Look inside an ant or a bee hive. What do you see? There are two things that immediately come to mind – first it appears the creatures are all the same, but if you watch it becomes apparent that pockets of mass specialisation occur within the mass of worker female eunuchs, functional components of what we call a “society” appear. We half believe the metaphor of being a cog in a survival machine, while lamenting the boring mundane role we play, we live.

The economic decline is a pause. What went wrong with the machine? Why did it break? Now let’s construct another excuse for our normal accepted behaviour. The banks and AIG that paid executive bonuses with tax payer money were breaking the natural laws of mutual suffering. They caused the problem in their own books in competition with each other, fully aware in the same way that when we say “society” we submit to the constraints on our lives.

We can not just kick back and enjoy the recession, but we have to think of new ways to function – new patterns of ants form as old ones finish their task and a new mutual shape and function is agreed upon with chemical communication or dance. I have not heard ants sing, so I expect their forms of communication evolved in their own fashion. It is conceivable their communication is a little more sophisticated than we are prepared to credit.

California is coming apart at the seams economically. The blame can be laid in all sorts of places, but it is logical that in times of an shared tidal suck of liquidity the most indebted would have the most difficulty as all their income goes to the most wealthy. The onset of economic malaise (the reduction in asset value, generally) is avoided by governments meticulously at the cost of the social order. We are “regrouped” from the lifetime of preparation as an expert on a specialisation that is no longer required.

If we try and move our economic progress so fast that everyone has to retrain – are we not starting to press at a natural limitation? Are we not better to do that which we love for as long as we want, and progress to be modulated to the rhythm of our lives?

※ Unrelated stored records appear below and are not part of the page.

Calculated properties

formula	space group	system	functional	remark	result
gas-phase reaction SiMe3(SiCl3) → SiMe3 + SiCl3	-	-	CCSD(T)//PBE0-D3(BJ)	-	bond dissociation enthalpy, ΔH_298 347.8 kJ/mol
the first intermediate in the aqueous cleavage of the Si-O bond of SiF2-O in the ring SiF2O(SiH2O)3 (a cluster model of SiO2) by F⁻	-	3 further explicit waters, etchant at 1 mol/L, associative path; at this point: adduct	B3LYP-D4/C-PCM	-	Si-O bond distance (bond to the leaving group) 1.670 Å
Si4O5N2 on (001)-oriented Si	-	Si dangling bond (backed by three Si, a model of the Pb1 centre) with added NH2 near the interface, d_int = 1.1 Å (in Si, from interface #2)	HISS	one site in one model; the site was built around H, so may be tight; a lower structure may be missing; not checked against measurements	NH2 binding energy (positive = bound) vs. the free radical, charge state 0 before and after 2.99 eV; binding energy (positive if bound) relative to a free NH2 radical (Fermi level at the VBM of Si) 2.77 eV; binding energy (positive if bound) relative to a free NH2 radical (Fermi level at mid-gap of Si) 2.99 eV; binding energy (positive if bound) relative to a free NH2 radical (Fermi level at the CBM of Si) 2.99 eV
solid Co(C15H27Si)(C6H10) (C15H27Si has SMILES Cc1c(C)c([Si](C)(C)C(C)(C)C)[c-](C)c1C, C6H10 has SMILES C=C(C)C(=C)C)	-	molecular crystal, SG P-1, 2 f.u./primitive cell, hypothetical packing modeled on the Rh analog	r2SCAN-D4//rev-vdW-DF2	the same calculation in rev-vdW-DF2 missed its lab check on differences between like compounds	electronic energy change on sublimation (no vibrational terms) 111.2 kJ/mol; sublimation enthalpy at 298 K from the static energy with a −2RT correction 106.2 kJ/mol; dispersion component (D4) of the static energy of sublimation 78.4 kJ/mol
gaseous CH3CH2SS	-	-	ωB97M-V//ωB97X-D3(BJ)	not checked against measurements	IE_ad 8.41 eV
tetragonal LaAl4	I4/mmm, No. 139	r²SCAN geometry	HSE06 + Boltzmann transport with a constant relaxation time	the same calculation in r2SCAN missed its lab check on Hall coefficients for a constant mean free path	ordinary RH at 295 K (H ∥ a, low-field limit, negative if electron-like) 3.12 ×10⁻¹⁰ m³/C; ordinary part of the weak-field Hall coefficient at 295 K for H//c (RH < 0 if electron-like) 5.90 ×10⁻¹⁰ m³/C; ordinary Hall coefficient R0 in the weak-field limit at 295 K, averaged over directions (negative for electron-like carriers) 4.05 ×10⁻¹⁰ m³/C
gas-phase dissociation CuH(dmap)⁻ → CuH + dmap⁻	-	dmap: 1-dimethylamino-2-propoxo	ωB97M-V//ωB97X-D3(BJ)	not checked against measurements	dissociation energy at 0 K 2.60 eV
the reaction Ta(NH2)(Cp)* → Ta(Cp)* + NH2* on N-terminated ε-TaN(10-11)	-	-	optB88-vdW//rev-vdW-DF2	this method puts whole depositions too far uphill	ΔEr (each adsorbed species calculated separately) -0.44 eV
monoclinic diarsenic triselenide	P21/c, No. 14	fluorine interstitial (F(i))	r2SCAN+rVV10 with HSE06 band edges	a lower state may be missing; such peaks were too low in GaN	emission peak energy for radiative electron capture in charge state 0 1.09 eV
amorphous InGaZnO4	-	O atom (bonded to 2 In and 1 Ga; 3.27 Å from the defect) at an O vacancy (charge 0; the missing O was bonded to 1 In, 1 Ga and 2 Zn; nearest metals Ga at 1.5 Å, Zn at 1.7 Å, In at 2.3 Å, Zn at 2.6 Å and Zn at 3.3 Å)	HSE06 on r2SCAN geometries	such values missed their lab check; a learned potential made the glass	NQCC C_Q for ¹⁷O 4.69 MHz
CCCHCHCCC on the (0001) surface of ruthenium	-	-	rev-vdW-DF2	-	net adsorbate charge (Bader partitioning of the electron density) -1.54 e; change in work function due to adsorption of one adsorbate per 1.02 nm² -0.48 eV; highest harmonic vibrational frequency of the adsorbate 3046 cm^-1
second intermediate in the aqueous cleavage of the Si-Si bond of SiH(GeH3)2-SiH3 (a cluster model of SiGe) by F⁻	-	3 further explicit waters, etchant at 1 mol/L, associative path; at this point: with the bond broken and a new group on the center	ωB97M-V/SMD//B3LYP-D4	-	IAO-derived charge of the silicon center 0.80 e; q_IAO(leaving Si) -0.30 e; Wiberg bond index of the newly formed Si–F bond 0.53
clean (110) surface of molybdenum	-	reaction benzotriazole → C6H5N3* (with its ring open), 1.12 nm² supercell	RPBE//r2SCAN+rVV10	not checked against measurements	reaction energy with the products still adsorbed, referenced to the separated reactants -2.21 eV
Si(001)-(2×1):H surface (termination intact outside the sites involved)	-	band of the antisymmetric Si-H stretch of SiH3 bonded to Ge (2 modes per cell) at the reacting site after the step SiH3CH3(g) → SiH3* + CH3* (at neighbouring atoms of two dimers in one row (bare Ge and bare Ge)), cell area 2.4 nm²	r2SCAN+rVV10	the product may have lower forms	average length of the bonds undergoing the stretching vibration 1.485 Å; Cartesian IFC between the bonded atoms in the bond direction 16.7 eV/Å²
gaseous As(SH)3	-	name: tris(sulfanyl)arsine	binary-encounter-Bethe (BEB) theory on Hartree-Fock orbitals with an ωB97M-V threshold	not checked against measurements	electron-impact ionisation rate coefficient for Maxwellian electrons at kT = 2 eV 6.4e-16 m³/s; electron-impact ionisation rate coefficient for Maxwellian electrons at kT = 3 eV 4.7e-15 m³/s; electron-impact ionisation rate coefficient for Maxwellian electrons at kT = 5 eV 2.7e-14 m³/s; electron-impact ionisation rate coefficient for Maxwellian electrons at kT = 10 eV 1.3e-13 m³/s
single O2 molecule in an interstitial position in amorphous 1:3 In-Zn oxide	-	cavity-adjacent position occupied in the 0 charge state by spin-triplet O2, with a 2.27 Å Zn–O bond and the second O uncoordinated by metal	DD-PBE0	a learned potential made the glass; not checked against measurements, and a related check on crystals missed; one site in one model	charge-state transition level (−1/0) under the CBM 1.27 eV
tetragonal hafnium(II) hydride	-	-	RPBE//rev-vdW-DF2	not checked against measurements	heat of formation at 298 K from solid hafnium and H2 gas at 1 bar, with harmonic phonons -0.342 eV per atom
free-standing 2H-MoS2 monolayer with Ba at the Mo site	-	-	DFT-HSE06	the same atoms are lower as another defect; such sites, shapes and spins missed their lab check	M_tot (spin only, q = +1) 1 μ_B; Ba–S bond length to the nearest neighbor (q = +1) 2.72 Å; q_Bader(Ba), charge state +1 1.33 e; Ba–S bond length to the nearest neighbor (q = 0) 2.72 Å; q_Bader(Ba), charge state 0 1.29 e; Ba–S bond length to the nearest neighbor (q = -1) 2.73 Å
amorphous Si3N4 with 4.3 NH2 and 4.3 NH per nm²	-	RuO4 adsorbed on a full inhibitor layer of 2,2,6,6-tetramethyl-3,5-heptanedione (enol) (bound by Hthd + NH2* → C11H19O2* + NH3; 1.7 per nm²), 1.16 nm² cell	transition-state theory on HSE06-D3(BJ)//r2SCAN+rVV10	not checked against measurements; its electronic state is in doubt; one patch of a glass that a learned potential made; the slab has a lower form; with estimated vibrations	activation energy of non-dissociative desorption at 250 °C (Arrhenius) 0.27 eV; log10(k_des/s⁻¹) for molecular desorption at 150 °C 12.2; log10(k_des/s⁻¹) for molecular desorption at 250 °C 12.8
a Si dangling bond (backed by three N) with added S near the interface of SiO2 on Si3N4	-	2.0 Å into the amorphous Si3N4 from interface 1	DFT-r2SCAN	one site in one model; shallow levels aren't counted; a lower structure may be missing; the passivant also bonds to other atoms	stable charge state at the a-Si3N4 VBM 1 e; charge state of lowest formation energy at the conduction band minimum of amorphous Si3N4 -1 e
amorphous SiOCN with 11% H (modelled as Si40O40N18C10H14)	-	reaction Si-O + H2 → Si-H + H-O of one molecule with one Si-O bond, at one 1.67 Å bond picked for a low transition state, with the attacked Si bonded to 3 O and 1 C, and the leaving O to 2 Si at an angle of 158° to the bond	r2SCAN+rVV10	barely checked against measurements; the glass is a bond-switching model; other bonds change too; probably about 0.2 eV too low, to judge by coupled cluster on molecules; the highest of 2 saddles	ΔE‡ (relative to the separated gas molecule and glass) 1.81 eV; ETS − E(lowest state of the molecule beside the bond) 1.93 eV
OH-terminated α-Al2O3(0001) with a bridging-OH coverage of 15.3 per nm²	-	reaction O-AlMe2* + O3 → O-AlMe(OOOMe)* (oxidant's insertion; following O-H* + AlMe3 → O-AlMe2* + CH4; the grafted Al is bonded to one O and one OH of the surface), 1.37 nm² surface cell	r2SCAN+rVV10	not checked against measurements	reaction energy with the separated reactants as the zero of energy, to the product -3.55 eV; reaction energy relative to the separated reactants, product at the best site found -3.84 eV
methyl-capped low-cristobalite SiO2(101) with 2.4 trimethylsiloxyl groups and 2.4 OH per nm²	-	etch step (*O)Si(CH3)3 + HBr(g) → (*O)SiBr(CH3)2 + CH4(g) (HBr replacing CH3), 1.63 nm² surface cell	r2SCAN+rVV10	-	Si-Br separation at the saddle point (bond formed in the reaction) 2.95 Å; C-H separation at the saddle point (bond formed in the reaction) 1.19 Å; interatomic Br-H distance in the activated complex (bond cleaved by the reaction) 2.06 Å; interatomic Si-C distance in the activated complex (bond cleaved by the reaction) 2.20 Å; ω_imag at the TS, lower bound on its absolute value 142 cm^-1
free-electron attachment to gas-phase Ta(NH2) producing the atomic tantalum anion and neutral NH2	-	-	PBE0-D3(BJ)//ωB97X-D3(BJ)	not checked against measurements; an atom's spin-orbit lowering may be too small	reaction threshold energy from thermochemistry at 0 K 3.84 eV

TiWCo₅CuAl₄ in Pmmm / optPBE-vdW / net moment: 0.13 μB per atom
L10 NiFe in P4/mmm, +6.75% shear strain between [001] and [110] / r2SCAN+SOC / net moment: 1.73 μB per atom [experiment: unstrained Fe0.5Ni0.5 (alloy, Fm-3m): saturation moment per atom 1.56 μB (single crystal, 300 K, disordered, volume magnetization)]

Apparently not. We instead try to cram more into our fragile selves, full of aspiration as the bank approves a lifetime of debt so you can protect your family in a wooden box, and when you are successful and the birds leave the nest, progress defines us by interruptions and upheavals.

War is unnecessary. If Governments learned to flip a coin and live with the consequences (if political hegemony was merely a game of luck) then the world would be a little more equal and progress would slow down. If we increase the frequency of progress, then we increase the demand to retrain everybody. Is that a good thing? Increased challenge is evolutionary, up to a point. Retraining every five years is hard. Every six months is itself counter productive. Returning to Plato, we could simply choose to preserve certain arts and not negate their value, because someone is so good at doing it. The print media industry logically could be completely replaced by mobile phones. But I would be happier if both existed side by side for most of the rest of my lifetime. I accept they won’t but the values of the print media must not be lost in a sonic miasma of advertising. Information is.

There is thus a natural tendency, or a social fabric that we knot ourselves into increasingly duping ourselves into believing it is of value when a vast wave comes in and nothing but the skin we were born with is available as a resource to protect yourself. Then you have to retrain and adjust. If we controlled the effect of those collapses but also allowed progress to exist the social fabric would have to be more elastic.

The very idea that progress itself be modulated may infact therefore be what is actually happening. Secret government research is the stuff of fanciful television, but it is also logical that as well as financial reserves, a nation devises a reserve of military and intellectual development. That an academic class structure exists.

The politicians of the world face the constant problem of over population and consequential climate change. To pretend that the answer is not selective annihilation while sitting on nuclear bombs is irrational. What other function do they serve, exactly? “They keep the peace.” Really, what peace?

Look again at that ant’s nest. Their apparent strong social fabric adjusts to change, but it does not deal with progress. Human culture can. Trade was interesting enough to distract us from war and for years America was winning that game. The challenge will be to see in the recovery a return to human value as opposed to the needs of a market fiction.